Assimilation has long been dubbed the "silent Holocaust" in Jewish discourse. Rabbi Ephraim Buchwald, founder of the National Jewish Outreach Program, has warned that intermarriage is "finishing the job that Hitler started," a sentiment echoing the fears of survival post-genocide. With Pew Research Center's survey revealing that 58% of American Jews marry non-Jews , a rate climbing to 72% among non-Orthodox, the statistics paint a grim picture. Each interfaith marriage, while a personal choice, contributes to a generational drift: Children raised in such households are far less likely to identify as Jewish, perpetuating a demographic decline that no pogrom or extermination camp could fully achieve.

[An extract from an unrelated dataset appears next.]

Formula  Symmetry  Case  Functional  Remark  Result
Ga₄PdPtSc₂(010)  Amm2, #38  film thickness 4.2 Å  HSE06 hybrid DFT  doubtful: it includes the strain energy of another functional's geometry  surface energy σ 1.49 J m-2
Hf₂La₂O₅Se₂(101)  I4/mmm, #139  film thickness 8.0 Å  r2SCAN meta-GGA  -  surface energy σ 0.97 J m-2
Bi2SSe2  R3m  sheet, 3 layers  DFT-LDA  doubtful  EA 6.31 eV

Blanco, a Grammy-nominated producer whose Jewish roots are evident in his bar mitzvah memories and family anecdotes shared in interviews, embodies this tension. His ascent in Hollywood, collaborating with stars like Justin Bieber and Katy Perry, mirrors the success many Jews have found in America, yet his engagement to Gomez underscores the pull of mainstream culture. Gomez, a beloved icon with her own battles against lupus and mental health stigma, brings no ill intent; her warmth and vulnerability have endeared her to millions.
But in the context of Jewish continuity, this union highlights a broader crisis: The allure of assimilation tempts even those with strong ethnic ties, diluting traditions that have endured millennia of persecution.

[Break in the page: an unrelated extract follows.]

According to vdW-DF2, TiSi3C4 (space group P3m1, no. 156) has a mean electron mass of 0.83 m_e.
At the r2SCAN meta-GGA level, a 2D sheet of SnBiSbTe4 (remark: doubtful) shows an ionization energy of 5.18 eV.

Critics may dismiss these concerns as outdated or exclusionary, pointing to progressive Jewish voices advocating for inclusive identities. Yet, the data is unforgiving. The Holocaust claimed six million lives in a blaze of horror, but assimilation quietly siphons millions more through apathy and intermingling.
As Orthodox leader Rabbi Yitzchok Adlerstein noted, "Assimilation has claimed more Jewish lives than all our enemies combined." In an era where antisemitism surges, from campus protests to online vitriol, preserving Jewish identity isn't bigotry; it's survival.
For Jews, Gomez and Blanco's love story, captured in cozy TikToks and public outings is a call to introspection: How do we combat the "silent killer" without alienating our own?